Enhancing flood risk mitigation by advanced data-driven approach.

Flood events in the Sefidrud River basin have historically caused significant damage to infrastructure, agriculture, and human settlements, highlighting the urgent need for improved flood prediction capabilities. Traditional hydrological models have shown limitations in capturing the complex, non-linear relationships inherent in flood dynamics. This study addresses these challenges by leveraging advanced machine learning techniques to develop more accurate and reliable flood estimation models for the region. The study applied Random Forest (RF), Bagging, SMOreg, Multilayer Perceptron (MLP), and Adaptive Neuro-Fuzzy Inference System (ANFIS) models using historical hydrological data spanning 50 years. The methods involved splitting the data into training (50-70 %) and validation sets, processed using WEKA 3.9 software.

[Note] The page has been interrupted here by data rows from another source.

Simulation summary

| Crystal | Space group | Case | Theory | Remark | Result | measured |
|---|---|---|---|---|---|---|
| EuGa2 | P6/mmm | - | GGA-PBEsol | - | density ρ 7.459 g/cm^3; mean NN distance 2.747 Å; a 4.368 Å; lattice parameter c 3.926 Å; ⟨dNN⟩ (Eu site, 12-fold coordination) 3.196 Å | a = 4.345, c = 4.52 Å (AlB2 type) |
| Sn2GeC2 | Imm2 | - | DFT-LDA | doubtful: the cells may differ in a second way, such as a distortion that only some of them made, so their differences needn't come from the stated change | average volume per atom 17.7 Å³/atom | - |
| V2BiYO8 | I-4 | - | MACE-MPA-0 (machine-learned potential) | - | softest optical mode frequency at q = 0 (negative if unstable) 76.47 cm-1 | - |
| GaInO3 | R32 | biaxially strained by -2.25% in the (0001) plane | HSE06@PBE | - | computed minimum direct energy gap 3.166 eV | unstrained GaInO3 (β-Ga2O3 type, C2/m): band gap = 3.3 eV (approximate) |
| AlTi2Se4 | Fd-3m | pressurized to 9 GPa | PET-OMat-S (machine-learned potential) | - | average volume per atom 19.8 Å³/atom | - |
| InGaS2 | I222 | - | GGA-PBEsol | - | average volume per atom 22.0 Å³/atom | - |
| ordered Cd0.5Zn0.5Te | R3m | shear strain of +2.4% between the [1-100] and [0001] directions | GGA-PBEsol | - | strain energy Es 0.873 meV/atom; shear stress σs 0.372 GPa | - |
| Zn2MgSe3 | Imm2 | +4.5% uniaxial deformation along [001], cell otherwise fixed | WC | - | harmonic mean of the directional hole effective masses 0.294 m_e; strain energy Es 10.72 meV/atom; uniaxial stress σ (positive in tension) 3.150 GPa | - |
| V4RuCo | P4/mmm | - | GGA-PBEsol | - | DOS(EF) 1.569 states/eV per atom | - |
| L10 iron platinum | P4/mmm | pressurized to 10 GPa | GGA-PBE | - | magnetic moment 1.61 Bohr magnetons per atom | FePt (P4/mmm) at ambient pressure: net moment = 1.7 μB/atom |
| Ga3O4 | Fd-3m | uniaxially strained by -0.8% along [001] | r²SCAN | - | average volume per atom 10.9 Å³/atom | - |
| NbTa2TiC4 | R3m | biaxially strained by -2% in the (0001) plane | GGA-PBEsol | - | average volume per atom 10.4 Å³/atom | - |
| SnGeSi2O8 | Pm | biaxially strained by -0.75% in the (001) plane | r2SCAN+D3(BJ)-ATM | - | average volume per atom 9.1 Å³/atom | - |
| NbVCSn | Pmm2 | pressurized to 10 GPa | GGA-PBE | - | mean density of states in a window of roughly ±0.2 eV centred on EF 0.592 states/eV per atom | - |
| In2As2AlP5 | R3m | - | GFN1-xTB (tight binding) | - | average volume per atom 22.0 Å³/atom | - |
| SnZr2HfS8 | I-4 | - | GGA-PBE | - | harmonic mean of the directional hole effective masses 0.556 m_e | - |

The evaluation revealed that the nonlinear ensemble RF model achieved the highest accuracy with a correlation of 0.868 and an root mean squared error (RMSE) of 0.104. Both RF and MLP significantly outperformed the linear SMOreg approach, demonstrating the suitability of modern machine learning techniques. Additionally, the ANFIS model achieved an exceptional R-squared accuracy of 0.99. The findings underscore the potential of data-driven models for accurate flood estimating, providing a valuable benchmark for algorithm selection in flood risk management.